Whereas, in so far as the Applicant's complaints concerning his
conviction and sentence are directed against his lawyer, it results
from Article 19 (Art. 19) of the Convention that the sole task of the
Commission is to ensure the observance of the engagements undertaken
in the Convention by the High Contracting Parties, being those members
of the Council of Europe which have signed the Convention and deposited
their instruments of ratification; whereas, moreover, it appears from
Article 25, paragraph (1) (Art. 25-1), of the Convention that the
Commission can properly admit an application from an individual only
if that individual claims to be the victim of a violation of his rights
under the Convention by one of the Parties which have accepted this
competence of the Commission; whereas it results clearly from these
Articles that the Commission has no competence ratione personae to
admit applications directed against private individuals;  whereas it
follows that this part of the Application is incompatible with the
Convention within the meaning of Article 27, paragraph (2) (Art. 27-2)
(see Application No. 1599/62, Yearbook of the European Convention on
Human Rights, Volume 6, page 348, 356);

Whereas, in so far as the above complaint gives rise to the question
whether the Court failed to ensure that the Applicant's defence was
properly carried out with the consequence that he was not given a fair
hearing within the meaning of Article 6 (Art. 6) of the Convention, an
examination of the case as it has been submitted, including an
examination made ex officio, does not disclose any appearance of a
violation of this right; whereas it follows that, in this respect, the
Application is manifestly ill-founded within the meaning of Article 27,
paragraph (2) (Art. 27-2), of the Convention;

Whereas, in so far as the Applicant complains of the rejection of his
petition for retrial and of his request that the Attorney-General
should lodge a plea of nullity for safeguarding the law, it is to be
observed that the Convention, under the terms of Article 1 (Art. 1),
guarantees only the rights and freedoms set forth in Section I of the
Convention; and whereas, under Article 25, paragraph (1) (Art. 25-1),
only the alleged violation of one of these rights and freedoms by a
Contracting Party can be the subject of an application presented by a
person, non-governmental organisation or group of individuals;

Whereas otherwise its examination is outside the competence of the
Commission ratione materiae; whereas the right to the above mentioned
proceedings is not as such included among the rights and freedoms
guaranteed by the Convention;  whereas in this respect the Commission
refers to its previous decisions Nos. 864/60 (X v.
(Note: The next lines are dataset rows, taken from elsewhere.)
an ML model of the study of a defect (r2SCAN, against HSE06's band edges, with one trapped carrier's self-interaction removed) gives P vacancy in Na2UO2(P2O7) (space group Pna21) (remark: further charges may be stable) a defect formation energy (DFE) with EF at the center of the band gap, under defect-favoring growth conditions of 6.40 eV.
ML-r2SCAN+rVV10 with HSE06 band edges predicts that Br on Se's site in CdGa4Se6 (space group I4/mmm) (in the growth that favours it most) (remark: further charges may be stable) has a formation energy with the Fermi level at midgap of 0.45 eV.
an ML model of the study of a defect (r2SCAN, against HSE06's band edges) gives Co on Ge's site in GeSiS4 (space group I-4) (remark: further charges may be stable) a defect formation energy (DFE) with EF at the center of the band gap, under defect-favoring growth conditions of 1.47 eV.
ML-r2SCAN with HSE06 band edges gives lanthanum at the barium position in barium copper sulfide fluoride (BaCuSF) (space group P4/nmm, no. 129) (growth conditions giving the lowest defect formation energy) (remark: further charges may be stable) a formation energy with the Fermi level at midgap of 0.93 eV.
ML-r2SCAN with HSE06 band edges predicts that aluminum at the beryllium position in Ca4BeSe5 (space group I-4m2, no. 119) (growth conditions giving the lowest defect formation energy) (remark: further charges may be stable) has a formation energy with the Fermi level at midgap of -0.46 eV.
ML-r2SCAN with HSE06 band edges gives interstitial H in MgB4 (space group Pnma) (in the growth that favours it most) (remark: further charges may be stable) a formation energy with the Fermi level at midgap of 2.13 eV.
ML-r2SCAN+rVV10 with HSE06 band edges gives interstitial hydrogen in Cs2Ni3S4 (space group P6_3/mmc, no. 194) (growth conditions giving the lowest defect formation energy) (remark: further charges may be stable) a formation energy with the Fermi level at midgap of 1.56 eV.
ML-r2SCAN with HSE06 band edges gives magnesium at the scandium position in scandium trifluoride (ScF3) (space group Pm-3m, no. 221) (growth conditions giving the lowest defect formation energy) (remark: further charges may be stable) a formation energy with the Fermi level at midgap of -0.77 eV.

{"compound": "Pna21 MgGeN2(010)/Fm-3m PbTe(100) heterojunction", "method": "ML-r²SCAN+rVV10 with HSE06 band edges", "electron barrier from PbTe into MgGeN2 [eV]": 1.9}
{"compound": "P-6m2 InSe(0001)/Pnma Ca3SiO(110) heterojunction", "method": "ML-r²SCAN+rVV10 with HSE06 band edges", "electron barrier from Ca3SiO into InSe [eV]": -0.6}
{"compound": "Immm CsS(011)/P42/nmc ZrO2(001) heterojunction", "method": "ML-r²SCAN+rVV10 with HSE06 band edges", "electron barrier from ZrO2 into CsS [eV]": 1.1}
{"compound": "Pnma SrGd2O4(001)/Pa-3 SrN2O6(110) heterojunction", "method": "ML-r²SCAN+rVV10 with HSE06 band edges", "remark": "4f levels left out", "electron barrier from SrN2O6 into SrGd2O4 [eV]": 1.8}
{"compound": "F-43m GaSb(110)/Fd-3m Ge(110) heterojunction, lattice match 2", "method": "ML-r²SCAN+rVV10 with HSE06 band edges", "electron barrier from Ge into GaSb [eV]": -0.2}
{"compound": "Fm-3m NdN(100)/Cm InGa3N4(010) [wurtzite (11-20)] heterojunction", "method": "ML-r²SCAN+rVV10 with HSE06 band edges", "remark": "4f levels left out", "electron barrier from InGa3N4 into NdN [eV]": -0.9}
{"compound": "Pm-3m KMgF3(100)/P-3m1 Tm2O2S(0001) heterojunction", "method": "ML-r²SCAN+rVV10 with HSE06 band edges", "remark": "4f levels left out", "electron barrier from Tm2O2S into KMgF3 [eV]": 1.6}
{"compound": "Pnma Ca2Sn(100) on I4/mmm Bi2O2Se(103)", "method": "ML-r²SCAN+rVV10 with HSE06 band edges", "electron barrier from Bi2O2Se into Ca2Sn [eV]": 1.1}
{"compound": "F-43m BP(110) on P42/mnm SnO2(100)", "method": "ML-r²SCAN+rVV10 with HSE06 band edges", "electron barrier from SnO2 into BP [eV]": 1.8}
{"compound": "I4/mmm OsAl2(001) on Pnma CaSnO3(100)", "method": "ML-r²SCAN+rVV10 with HSE06 band edges", "electron barrier from CaSnO3 into OsAl2 [eV]": 0.4}
{"compound": "Pbcn MgTe2O5(010)/R3m InGaZnO4(11-20) heterojunction", "method": "ML-r²SCAN+rVV10 with HSE06 band edges", "electron barrier from InGaZnO4 into MgTe2O5 [eV]": 1.4}
{"compound": "R-3 Ba2BiSbO6(01-12)/I41/a BaMoO4(001) heterojunction", "method": "ML-r²SCAN+rVV10 with HSE06 band edges", "electron barrier from BaMoO4 into Ba2BiSbO6 [eV]": 0.3}
{"compound": "Pnma BeAl2O4(100)/Fd-3m Si(111) heterojunction", "method": "ML-r²SCAN+rVV10 with HSE06 band edges", "electron barrier from Si into BeAl2O4 [eV]": 3.9}
{"compound": "R3m MoS2(0001) on Pnma LaGaO3(100)", "method": "ML-r²SCAN+rVV10 with HSE06 band edges", "electron barrier from LaGaO3 into MoS2 [eV]": -2.2}
{"compound": "P-3m1 AgScSe2(0001)/P31c Si3N4(10-10) heterojunction", "method": "ML-r²SCAN+rVV10 with HSE06 band edges", "electron barrier from Si3N4 into AgScSe2 [eV]": -3.6}
{"compound": "P-4m2 AlInP2(001) [zincblende (100)]/P63mc MgTe(11-20) heterojunction, lattice match 3", "method": "ML-r²SCAN+rVV10 with HSE06 band edges", "electron barrier from MgTe into AlInP2 [eV]": -0.6}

Austria - Collection
of Decisions Volume 9, page 17) and 1237/66 (X v. Austria - Yearbook
V, page 96) as regards petitions for retrial, and Nos. 2123/64 and
2301/64 as regards requests that the Attorney-General should lodge a
plea of nullity for safeguarding the law;  whereas it follows that this
part of the Application is incompatible with the provisions of the
Convention within the meaning of Article 27, paragraph (2) (Art. 27-2),
of the Convention;

Whereas, in so far as the Applicant complains of the hardship caused
to his wife and children as a result of his detention, the Commission
had regard to Article 8, paragraph (1) (Art. 8-1), of the Convention
which guarantees to everyone the right to respect for his private and
family life; whereas the separation of a prisoner from his family and
the hardship resulting from it are inherent consequences of the
execution of a sentence; whereas therefore an examination of this
complaint does not disclose any appearance of a violation of the rights
and freedoms set forth in the Convention and in particular in Article
8, paragraph (1) (Art. 8-1); whereas it follows that this part of the
Application is manifestly ill-founded within the meaning of Article 27,
paragraph (2) (Art. 27-2), of the Convention.

Now therefore the Commission declares this Application INADMISSIBLE.